On Thu, Oct 20, 2011 at 9:14 AM, Brian Blakely <anewpage.media@gmail.com> wrote:
> The solution to this problem is possibly tied to the @supports rule.
> I suggest that any @supports test which includes physical units evaluate
> false (true for the "not" keyword) when physical units are in a fixed ratio
> to pixels and, hence, not actually representative of their units to the
> viewer.
> Example (physical units not actually supported)
> @supports (height: 3in) /* false */
> @supports not (height: 1cm) /* true */

That seems like a very bad idea, because it's explicitly lying.
"height:3in" is supported just fine; you can use it in your stylesheet
today.  @supports has a very simple and easy-to-understand meaning,
and we shouldn't corrupt it with complexity just because you don't
like how the physical units are defined.


Fantasai and I brainstormed on this issue a little while ago, and came
up with three possible solutions for addressing this situation:

1. Introduce a "true physical unit", which is untethered from the px.
(It still might not exactly match the real length, if the browser gets
inaccurate data from the OS, but we can't solve that.)  Mozilla
currently does this with its "mozmm" unit.
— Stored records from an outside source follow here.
Calculated properties

We ran r2SCAN meta-GGA on K<sub>16</sub>Mo<sub>7</sub>O<sub>29</sub> [Pm] and found that its theoretical density is 2.90 g/cm3, its ΔE vs. competing phases is 40 meV atom⁻¹ and its atomisation energy per atom is 4.80 eV per atom. We ran HSE06, as a correction to r2SCAN+rVV10 on the (001) surface of TlGaO2(OH)2 [P21/c] and found that its HSE06 depth of the valence band maximum below the vacuum level is 7.83 eV and its EA (HSE06, most stable surface) is 5.06 eV. When ordered ThMg<sub>0.5</sub>Zn<sub>0.5</sub>AsN [P-4m2] is calculated with HSE06 hybrid DFT, the theoretical E<sub>g</sub> is 1.55 eV. When Co<sub>8</sub>OsO<sub>4</sub>(SO<sub>4</sub>)<sub>7</sub> [Pm] is calculated with r2SCAN+U, the modulus of rigidity (G) is 34 GPa and the tensile modulus is 88 GPa. When SiPSe [C2] is calculated with r2SCAN+rVV10, the modulus of rigidity (G) is 19 GPa and the tensile modulus is 46 GPa. When the (001) Pd<sub>2</sub>PtSe surface [Cmcm] (slab: large) is calculated with RPBE, the RPBE adsorption energy of O is 1.77 eV, the OH adsorption energy using the revised PBE functional of Hammer, Hansen and Nørskov is 0.81 eV and the difference in adsorption energy (O minus OH) calculated with the RPBE functional is 0.95 eV. When PdAsP [Pbcn] is calculated with r2SCAN meta-GGA, the magnetic moment is 0.00 μB per atom. When TeSe2 [P-3m1] is calculated with r2SCAN+rVV10, the cell volume per atom is 27.4 A^3/atom. When Cs<sub>3</sub>Ta<sub>2</sub>As<sub>4</sub>O<sub>12</sub>Cl [P2<sub>1</sub>/m] is calculated with HSE06 hybrid DFT, the theoretical E<sub>g</sub> is 4.51 eV. We ran r2SCAN meta-GGA on Zn<sub>3</sub>In<sub>2</sub>O<sub>6</sub> [R3m] and found that its modulus of rigidity (G) is 48 GPa and its tensile modulus is 131 GPa. We ran r2SCAN+rVV10 on PbSn3(SO4)4F8 [P1] and found that its bulk modulus B<sub>0</sub> is 48 GPa. When 1T-hafnium(IV) telluride [P-3m1] is calculated with r2SCAN+D4, the magnetic moment is 0.00 μB per atom.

First-principles data

VASP (PBE) run on NV⁻ in diamond at (+0.5, +0.5, 0)% strain finished: zero-field splitting D = 2889 MHz, rhombic splitting E = 0.489 MHz, contact coupling a of ¹³C at C1 = 93.4 MHz, dipolar coupling b of ¹³C at C1 = 26.5 MHz
VASP (PBE) run on NV defect in the −1 charge state in zinc-blende SiC with germanium in the side position and tin in the back position at a strain of (+0.8%, +0.8%, 0%) finished: zero-field splitting D = 1547 MHz, contact coupling a of ¹³C at C1 = 76.1 MHz, dipolar coupling b of ¹³C at C1 = 21.4 MHz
At the HSE06+D3(BJ) level, ordered W0.75Mo0.25S1.25Se0.75 in P3m1 shows a theoretical energy band gap of 0.94 eV.

At the HSE06 level, BiSeO in I4/mmm (under 2 GPa pressure) shows a volume change of -2.387 %.

At the PBEsol level, CuAlSeTe in Cc shows a Debye temperature ΘD from the average sound velocity of 266.9 K.

According to r²SCAN, ZrTa2Si2 in P4/mbm has a volume per atom of 16.5 A^3/atom.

ScSb₃Se₄Te₂ (Cm) by hybrid DFT (HSE06) → calculated energy band gap 1.0 eV
KCsS (P4/nmm) by HSEsol → calculated energy band gap 3.1 eV
Co₂Fe₃Mn (Cmmm) by DFT-LDA → calculated energy band gap 0.0 eV
In₄S₃Se₃ (C2) by HSEsol → calculated energy band gap 0.5 eV
Sr5S4Se (C2/m), (100) surface, 18.4 Å film by r²SCAN+D3(BJ)-ATM → calculated energy band gap 1.2 eV
Y4Zn3Sn (R-3m), (10-10) surface, 4.4 Å film by DFT (PBEsol) → calculated energy band gap 0.0 eV
Al₂SrBa₂As₄ (C2/m), (0 1 0) surface plane, thickness t = 8.3 Å by HSE12s → calculated energy band gap 0.4 eV
Sc2W2C3 (C2/m), (001) surface, 5.2 Å film by HSE12 → calculated energy band gap 0.0 eV
TlSmSe₂ (R3̄m) by mBEEF → calculated energy band gap 0.0 eV
K2IrBr6 (Fm-3m) by hybrid DFT (HSE06) → calculated energy band gap 0.0 eV
W₂TaTi (Imm2) by hybrid DFT (HSE06) → calculated energy band gap 0.0 eV
Au₂RbPSe₄ (I222), (0 1 0) surface plane, thickness t = 12.0 Å by DFT (PBEsol) → calculated energy band gap 1.2 eV
Zn₃Pt, (100) surface slab, about 8 Å thick, with cobalt in place of the outermost platinum by hybrid DFT (HSE06) → calculated energy band gap 0.0 eV
Au₂Nb (P6/mmm), (101̄0) surface plane, thickness t = 12.0 Å by HSEsol+SOC → calculated energy band gap 0.0 eV
Mo₂WSi₆ (Fmmm) by DFT (r2SCAN) → calculated energy band gap 0.0 eV
NbLaNaKO₅ (P4/nmm) by HSE12s → calculated energy band gap 5.3 eV
As₃Te₄ (C2/m) by HSE06+D3(BJ) → calculated energy band gap 0.0 eV
CuZr₄Sc (P4/mmm), (1 0 1) surface plane, thickness t = 12.3 Å by DFT (r2SCAN) → calculated energy band gap 0.0 eV
AgRaSF (P4/nmm), (1 0 0) surface plane, thickness t = 6.4 Å by HISS+SOC → calculated energy band gap 2.7 eV
WTi₂Si₂, (101) surface slab, slab thickness of about 11 Å, surface indexed in the ordered cell by SOGGA → calculated energy band gap 0.0 eV
CdZnPtPd₃ (I4/mmm) by HSEsol → calculated energy band gap 0.0 eV
CoSc₂Si₂ (P4/mbm), (1 0 0) surface plane, thickness t = 15.2 Å by DFT (r2SCAN) → calculated energy band gap 0.0 eV
Ni₂PtRu (I4̄m2), (1 0 0) surface plane, thickness t = 5.4 Å by hybrid DFT (HSE06) → calculated energy band gap 0.0 eV
VTeSe₄ (P1̄) by r²SCAN+rVV10 → calculated energy band gap 0.0 eV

Task: estimate the HSE06 result for silver thioarsenate (Pmn2_1, orthorhombic).
Answer: calculated smallest direct gap 1.718 eV

Task: estimate the PET-OMat-S (machine-learned potential) result for BiTi2ScO6 (I4mm, tetragonal).
Answer: lowest optical phonon at the zone centre (negative if imaginary) 42.86 cm⁻¹

Task: estimate the r2SCAN result for β-Cr2N (P-31m) (at 8 GPa).
Answer: change in volume -2.377 %

Q: What does r²SCAN+D4 give for C18H10Cl2O2S2 (P-1) (remark: doubtful)?
A: The mean electron mass is 5.64 electron masses.

Q: What does HSE06 give for InTlZn3Se6 (R3, rhombohedral)?
A: The calculated smallest direct gap is 1.415 eV and the hole mass (harmonic mean over directions) is 0.477 m_e.

Q: What does r2SCAN give for CoIrMo4Si2 (P-4m2, tetragonal)?
A: The energy of formation is -0.08 eV per atom.

Q: What does r²SCAN+rVV10 give for C14 Os2Y (+1.2% equibiaxial strain in (0001))?
A: The density of states within about 0.4 eV of the Fermi level is 0.917 states/eV per atom.

Q: What does PET-OMAD-S (machine-learned potential) give for Hg2Pb3SnS6 (P3m1)?
A: The energy of formation is -0.37 eV per atom.

Task: estimate the PBEsol result for Bi2Ca5O2 (P4/mmm, tetragonal).
Answer: energy of formation -1.85 eV per atom

Task: estimate the HSE06 result for Cd5MgSe6 (P-62m, hexagonal) (constrained to the Ca5MgSe6 lattice).
Answer: calculated band gap 0.63 eV

Q: What does HSE06 give for Pb2ZnMg3S4Se2 (P1, triclinic)?
A: The volume is 26.5 Å³ per atom.

Q: What does SCAN+rVV10 give for PbHgMg4Se4Te2 (Cm, monoclinic) (-1.5% equibiaxial strain in (010))?
A: The mean electron mass is 0.25 electron masses.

Simulation summary

tantalum hafnium silicide (TaHfSi) (space group P3_212); PET-OMat-S (machine-learned potential) (remark: without LO-TO splitting); highest zone-center phonon frequency: 292 cm-1
CaCd2As2 (space group P-3m1), -1% biaxial strain in the (0001) plane; GGA-PBE (remark: without LO-TO splitting); highest zone-center phonon frequency: 181 cm-1
tetragonal lanthanum dicarbide (space group I4/mmm), uniaxial [001] strain of +1.6%, laterally clamped; WC (remark: without LO-TO splitting); highest zone-center phonon frequency: 1616 cm-1
GeSi7 (space group Amm2); PET-OMAD-S (machine-learned potential) (remark: without LO-TO splitting); highest zone-center phonon frequency: 497 cm-1
fluorite magnesium fluoride; SevenNet-0 (machine-learned potential) (remark: without LO-TO splitting); highest zone-center phonon frequency: 338 cm-1; vs experiment: MgF2 (rutile, P42/mnm): highest zone-centre phonon 511.2 cm⁻¹ (single crystal, 300 K, Raman spectroscopy)
scheelite-type potassium pertechnetate (space group I4_1/a), at 9 GPa; MACE-MPA-0 (machine-learned potential) (remark: without LO-TO splitting); highest zone-center phonon frequency: 930 cm-1
In4AlPAs4 (space group Cm); PET-OMAD-S (machine-learned potential) (remark: without LO-TO splitting); highest zone-center phonon frequency: 367 cm-1
Zr3Si3N8 (space group Pm); MACE-MPA-0 (machine-learned potential) (remark: without LO-TO splitting); highest zone-center phonon frequency: 757 cm-1
intermetallic Lu2AgTl (space group Fm-3m); rev-vdW-DF2 (remark: doubtful: the pseudopotential, basis or grid may have caused an error; without LO-TO splitting); highest zone-center phonon frequency: 101 cm-1
intermetallic NbMo (space group Cmmm); GGA-PBE (remark: without LO-TO splitting); highest zone-center phonon frequency: 240 cm-1
w-BN (space group P63mc), -2% biaxial strain in the (11-20) plane; GGA-PBEsol (remark: without LO-TO splitting); highest zone-center phonon frequency: 1148 cm-1; vs experiment: unstrained BN (hexagonal, AA' stacking, P63/mmc): highest zone-centre phonon 1366 cm⁻¹ (Raman spectroscopy)
TaNi2 (space group I4/mmm); EAM (force field) (remark: doubtful: it relaxed to a cell whose proportions differ from the given one's by over 8%; without LO-TO splitting); highest zone-center phonon frequency: 245 cm-1
CsCl-type ruthenium aluminide, at 12 GPa; r²SCAN (remark: without LO-TO splitting); highest zone-center phonon frequency: 356 cm-1
SiGe (space group I-4m2), ε_[110] = +3%, uniaxial; r²SCAN (remark: without LO-TO splitting); highest zone-center phonon frequency: 470 cm-1; vs experiment: Si0.5Ge0.5 (diamond-type random alloy, Fd-3m): highest zone-centre phonon 490 cm⁻¹ (film, 300 K, Raman scattering)
GaAlAsSb (space group P3m1), -1.6% uniaxial strain along [0001]; PET-OMAD-S (machine-learned potential) (remark: without LO-TO splitting); highest zone-center phonon frequency: 321 cm-1
rock-salt scandium nitride; r2SCAN+SOC (remark: without LO-TO splitting); highest zone-center phonon frequency: 301 cm-1; vs experiment: ScN (Fm-3m): highest zone-centre phonon 340.7 cm⁻¹ (film, spectroscopic ellipsometry)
First-principles data

Formula & Space group & Theory & Remark & Excess enthalpy over a mechanical mixture of P$\bar{3}$m1 Tl$_2$SnF$_6$ and P$\bar{3}$m1 Cs$_2$SnF$_6$ [meV per atom] \\
\hline
trigonal CsTlSnF$_6$ & P3m1, trigonal & GGA-PBE & doubtful: the cell and its end members may not have kept one structure & -2.095 \\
Calculated properties

| formula | symmetry | functional | result |
|---|---|---|---|
| La2RhIr3Ga4 | P-4m2 | r2SCAN | ρ × λ (worst axis) 32.7 ×10⁻¹⁶ Ω m² |
| Li2AmF6 | P-31m | r2SCAN | total magnetic moment per atom 0.6 Bohr magnetons per atom |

Simulation summary

- Cu3WTi4 in P4/mmm: HSE density of states N(E) averaged over approximately E_F ± 0.2 eV 0.573 states/eV per atom, spin polarisation in the vicinity of the Fermi level 4.76 %, largest on-site spin moment 1.007 μ_B
- Sn2ReHfS8 in C2/m: GAM ΔE_f -0.31 eV atom⁻¹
DFT results

When MgSn2Pb2Se5 (Cm) is calculated with optB88-vdW (remark: doubtful: it includes the strain energy of another functional's geometry), the E_mix (ref. MgPb4Se5 and MgSn4Se5, both C2/m) is 1.898 meV per atom.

Simulation summary

According to r²SCAN+U, CrMoO7V (P-1) (remark: without scattering by spins) has a BTE-calculated LTC along the a axis at 300 K using r2SCAN+U of 3.03 W/(m·K), a b-axis lattice thermal conductivity κ_l at T = 300 K from Boltzmann transport theory at the r²SCAN+U level of 2.16 W/(m·K), a c-axis lattice thermal conductivity at 300 K from the Boltzmann transport equation with r2SCAN+U of 2.32 W/(m·K), a lattice thermal conductivity along the most conductive direction at 300 K (BTE, r2SCAN+U) of 3.11 W/(m·K) and an average lattice thermal conductivity of the isotopically pure crystal at 300 K (BTE, r2SCAN+U) of 2.51 W/(m·K).

At the HSE06, on the structure from r²SCANh, of the electrons alone, at long wavelengths level, B6CaO18SnSr6 (R-3) shows a n_HSE06 of 1.706 and a HSE06-calculated refractive-index anisotropy Δn of 0.008.

At the r²SCAN, with independent particles level, Nd5Se4Zn (I4/m) shows a film extinction coefficient at 365 nm of 0.98 and a film refractive index at 365 nm of 1.88.

At the DFT-r2SCAN level, Al2O2Sc5 (Imma) shows a volumetric mass density of 3.14 g/cm3, an E_hull (compound itself excluded from the hull) of 104 meV per atom, an E_coh of 5.27 eV atom⁻¹ and a density of states at the Fermi level of 0.60 per eV per atom.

2. Introduce a switch that lets you specify the reference unit, like
"@unit-anchor [physical | pixels];".

3. Introduce a switch that just decouples the px and other physical
units, so the latter return to being "real" physical units.

We decided that we didn't like #1.  It seems awkward to have a single
real physical unit and require authors to convert their preferred unit
into it.  I don't know offhand what the conversation ratio between pt
and mm is, and I shouldn't have to know.

We also believe that #2 is worse than #3.  It gives you true physical
units, but at the potential cost of px that no longer align to device
pixels, which is a performance nightmare.  (Not to mention, probably
simply unworkable, since the underlying unit used by browsers is
typically either a float based on the device pixel, or an integer
based on subdivisions of the device pixel.)

So, we think that #3 seems like a good direction to pursue.